▶ **The task**: Write out each line of the entries below that holds the word "defect".

(Saved entries)
BEGIN
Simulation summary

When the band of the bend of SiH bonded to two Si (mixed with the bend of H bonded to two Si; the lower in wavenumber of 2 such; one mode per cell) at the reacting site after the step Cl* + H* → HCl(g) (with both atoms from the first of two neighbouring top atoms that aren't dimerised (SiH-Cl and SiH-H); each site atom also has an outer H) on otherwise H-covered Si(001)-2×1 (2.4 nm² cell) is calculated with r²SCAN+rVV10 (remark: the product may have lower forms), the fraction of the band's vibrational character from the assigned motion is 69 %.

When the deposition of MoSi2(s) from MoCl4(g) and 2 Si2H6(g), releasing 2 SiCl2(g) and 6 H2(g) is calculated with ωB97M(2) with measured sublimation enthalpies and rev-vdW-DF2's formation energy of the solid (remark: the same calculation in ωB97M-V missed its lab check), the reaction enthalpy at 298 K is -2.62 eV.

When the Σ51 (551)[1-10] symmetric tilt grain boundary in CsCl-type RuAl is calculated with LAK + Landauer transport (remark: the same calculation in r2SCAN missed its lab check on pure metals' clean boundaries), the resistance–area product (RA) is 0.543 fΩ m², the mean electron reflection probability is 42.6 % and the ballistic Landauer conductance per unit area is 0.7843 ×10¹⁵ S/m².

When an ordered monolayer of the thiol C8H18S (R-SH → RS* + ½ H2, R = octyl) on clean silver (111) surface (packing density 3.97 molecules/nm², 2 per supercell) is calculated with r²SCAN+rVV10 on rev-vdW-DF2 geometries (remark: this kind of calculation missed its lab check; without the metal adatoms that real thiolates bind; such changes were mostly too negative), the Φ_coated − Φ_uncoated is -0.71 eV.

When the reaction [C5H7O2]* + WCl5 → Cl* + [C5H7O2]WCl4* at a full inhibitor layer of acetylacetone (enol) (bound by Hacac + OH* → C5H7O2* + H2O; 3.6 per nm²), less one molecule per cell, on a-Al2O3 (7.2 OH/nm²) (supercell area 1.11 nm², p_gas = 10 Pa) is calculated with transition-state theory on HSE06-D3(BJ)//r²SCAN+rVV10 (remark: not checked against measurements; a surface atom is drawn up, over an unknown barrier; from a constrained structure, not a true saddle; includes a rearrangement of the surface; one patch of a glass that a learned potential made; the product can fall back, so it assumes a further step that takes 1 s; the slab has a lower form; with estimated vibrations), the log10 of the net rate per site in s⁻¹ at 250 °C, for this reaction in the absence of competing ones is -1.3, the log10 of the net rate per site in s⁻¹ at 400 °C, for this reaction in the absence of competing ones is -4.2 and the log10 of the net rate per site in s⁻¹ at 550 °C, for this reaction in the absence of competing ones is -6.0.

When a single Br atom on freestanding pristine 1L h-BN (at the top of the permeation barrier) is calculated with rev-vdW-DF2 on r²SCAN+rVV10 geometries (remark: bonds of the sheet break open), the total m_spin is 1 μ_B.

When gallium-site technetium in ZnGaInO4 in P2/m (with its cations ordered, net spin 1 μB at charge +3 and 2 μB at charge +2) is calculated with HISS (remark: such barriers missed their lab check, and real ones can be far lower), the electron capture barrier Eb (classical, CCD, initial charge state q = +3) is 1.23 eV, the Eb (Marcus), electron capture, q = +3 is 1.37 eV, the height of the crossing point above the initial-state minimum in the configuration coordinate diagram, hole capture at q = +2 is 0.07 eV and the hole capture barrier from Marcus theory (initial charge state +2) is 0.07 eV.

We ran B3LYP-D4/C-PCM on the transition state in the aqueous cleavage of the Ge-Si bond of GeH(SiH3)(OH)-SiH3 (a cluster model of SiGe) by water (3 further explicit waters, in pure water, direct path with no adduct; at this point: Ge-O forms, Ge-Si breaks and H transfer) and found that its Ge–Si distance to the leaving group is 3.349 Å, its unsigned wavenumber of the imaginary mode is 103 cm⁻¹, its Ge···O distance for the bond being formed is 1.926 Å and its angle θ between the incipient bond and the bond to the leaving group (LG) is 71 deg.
END
BEGIN
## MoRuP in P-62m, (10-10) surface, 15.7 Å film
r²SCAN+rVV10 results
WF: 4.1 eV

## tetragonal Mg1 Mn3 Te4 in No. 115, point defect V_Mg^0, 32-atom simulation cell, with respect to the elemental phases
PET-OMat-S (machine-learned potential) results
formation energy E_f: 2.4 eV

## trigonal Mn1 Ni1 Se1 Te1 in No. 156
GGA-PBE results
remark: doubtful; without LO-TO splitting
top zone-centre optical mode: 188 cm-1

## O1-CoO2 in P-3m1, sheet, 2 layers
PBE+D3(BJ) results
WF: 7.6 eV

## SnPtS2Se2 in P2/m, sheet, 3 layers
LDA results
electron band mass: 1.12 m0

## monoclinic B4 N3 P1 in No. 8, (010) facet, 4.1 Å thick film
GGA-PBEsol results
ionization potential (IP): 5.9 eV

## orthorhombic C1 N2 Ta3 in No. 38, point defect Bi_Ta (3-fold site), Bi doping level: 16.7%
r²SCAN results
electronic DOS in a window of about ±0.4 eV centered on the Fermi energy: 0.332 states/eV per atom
END
▶ **Written response**:
## tetragonal Mg1 Mn3 Te4 in No. 115, point defect V_Mg^0, 32-atom simulation cell, with respect to the elemental phases
## orthorhombic C1 N2 Ta3 in No. 38, point defect Bi_Ta (3-fold site), Bi doping level: 16.7%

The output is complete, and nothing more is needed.